Interest rates are changing: Are your finances prepared?
May 22, 2013
It's been so unusual in recent years that it should be considered newsworthy on its own: Some interest rates have been rising lately.
However, it isn't just the level of interest rates that is changing -- the dynamics of the interest rate market have started to shift as well. In time, the combination of these developments could suggest a number of adjustments to your financial strategies.
A shifting yield spread
Long bond yields reacted to increased economic optimism in early May by rising sharply. However, short-term yields were not immediately impacted. This may reflect a consensus that economic improvement is coming, but that it is not coming especially quickly.
In any case, the important dynamic is not just that some interest rates rose, but that the spread between long-term and short-term rates widened. In April, the spread between 10-year and one-year U.S. Treasury yields was 1.64 percent. By May 17, this spread had widened to 1.81 percent.
If rates continue to rise and the yield spread continues to widen, there are a number of adjustments to your financial strategy that you should consider:
- Move toward longer CDs. The advantage of longer-term CD rates has all but disappeared in recent years, but if the yield spread continues to widen, expect this advantage to be restored. If interest rates are beginning to rise, it's probably too early to consider a major move into longer-term CDs, but as the yield spread widens, keep an eye on long-term CD rates. The ideal situation might be a gradual move into longer-term CDs, with an emphasis on CDs with relatively mild penalties for early withdrawals, as a hedge against a continued rise in interest rates.

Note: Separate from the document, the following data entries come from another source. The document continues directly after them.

orthorhombic Ca2BiO6As in Cmc21, No. 36, N_{O} center; ML-DD-RSH-CAM (remark: further charges may be stable); transition level above valence band (+1/0): 1.15 eV
rhombohedral CsSbF6 (cesium hexafluoroantimonate) in R-3, No. 148, Co_{Sb} center; ML-HSE06 (remark: further charges may be stable); transition level above valence band (+1/0): 1.06 eV
Cd3Te2S in Cc, In on Cd's site; ML-r2SCAN+rVV10 with HSE06 band edges (remark: further charges may be stable); transition level above valence band (+1/0): 1.54 eV
hexagonal In4TeC3O14 in P65, No. 170, C_{In} center; ML-DD-RSH-CAM (remark: further charges may be stable); transition level above valence band (+1/0): 3.85 eV
Bi2(SO3)3 in P21/c, F on O's site; ML-r2SCAN with HSE06 band edges (remark: further charges may be stable); transition level above valence band (+1/0): 2.46 eV
trigonal CdMgRbFrP2 in P312, No. 149, v_{P} center; ML-DD-RSH-CAM (remark: further charges may be stable); transition level above valence band (+1/0): 1.57 eV
Y2O3 in Pnma, Zr on Y's site; ML-HSE06 (remark: further charges may be stable); transition level above valence band (+1/0): 4.17 eV
monoclinic Sr3AlO3P in P2/c, No. 13, O_{P} center; ML-HSE06 (remark: further charges may be stable); transition level above valence band (+1/0): 2.01 eV
monoclinic TaAlCaO5 in C2/c, No. 15, substitutional vanadium impurity at the Ta site; ML-HSE06 (remark: further charges may be stable); transition level above valence band (+1/0): 1.00 eV
cubic NbCu3Te4 in P-43m, No. 215, F_{Te} center; ML-HSE06 (remark: further charges may be stable); transition level above valence band (+1/0): 1.04 eV
hexagonal WOS in P-6m2, No. 187, H_{i} center; ML-DD-RSH-CAM (remark: further charges may be stable); transition level above valence band (+1/0): 1.43 eV
orthorhombic TcK3O3 in Cmcm, No. 63, v_{Tc} center; ML-r2SCAN with HSE06 band edges (remark: further charges may be stable); transition level above valence band (+1/0): 1.38 eV
cubic Al3GaAs4 in P-43m, No. 215, substitutional vanadium impurity at the Al site; ML-HSE06 (remark: further charges may be stable); transition level above valence band (+1/0): 0.01 eV
monoclinic Cu2SiSe3 in Cc, No. 9, P_{Si} center; ML-HSE06 (remark: further charges may be stable); transition level above valence band (+1/0): 0.29 eV
Na4Ba2SrAs4 in Immm, Na vacancy; ML-HSE06 (remark: further charges may be stable); transition level above valence band (+1/0): 0.04 eV
orthorhombic BaZrS3 (barium zirconium sulfide) in Pnma, No. 62, Pm_{Ba} center; ML-HSE06 (remark: further charges may be stable; 4f levels left out); transition level above valence band (+1/0): 1.84 eV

- Upgrade your income investments. Investors have been forced to sacrifice quality for yield, but if Treasury rates continue to rise, you can start to move back to higher grade instruments while still getting a decent income yield.
- Consider a shorter-term mortgage. If the yield spread continues to widen, 15-year mortgages may develop a compelling rate advantage over 30-year loans. This may be a particularly appropriate strategy for refinancing if you already have significantly less than 30 years remaining on your mortgage.
- Ease back on stocks. Rising interest rates create a valuation headwind for stocks, as well as a more compelling alternative for investors. If interest rates continue to rise, it may be a good time to start to ease back on the equity percentage of your asset allocation.
- Take a fresh look at savings account rates. Rising interest rates should eventually affect savings account rates, but banks won't all react at the same time and to the same extent. When the market is in flux, it can be a good time to shop around for more attractive bank rates.
For the past few years, investors have seen little from interest rates except for a continued decline and a steady narrowing of the spread between long and short rates. So the recent rise in long rates and resulting widening of the spread is noteworthy. It is too early to tell whether this will prove to be a turning point for interest rates, but the longer that spread continues to widen, the more important the adjustments above will become.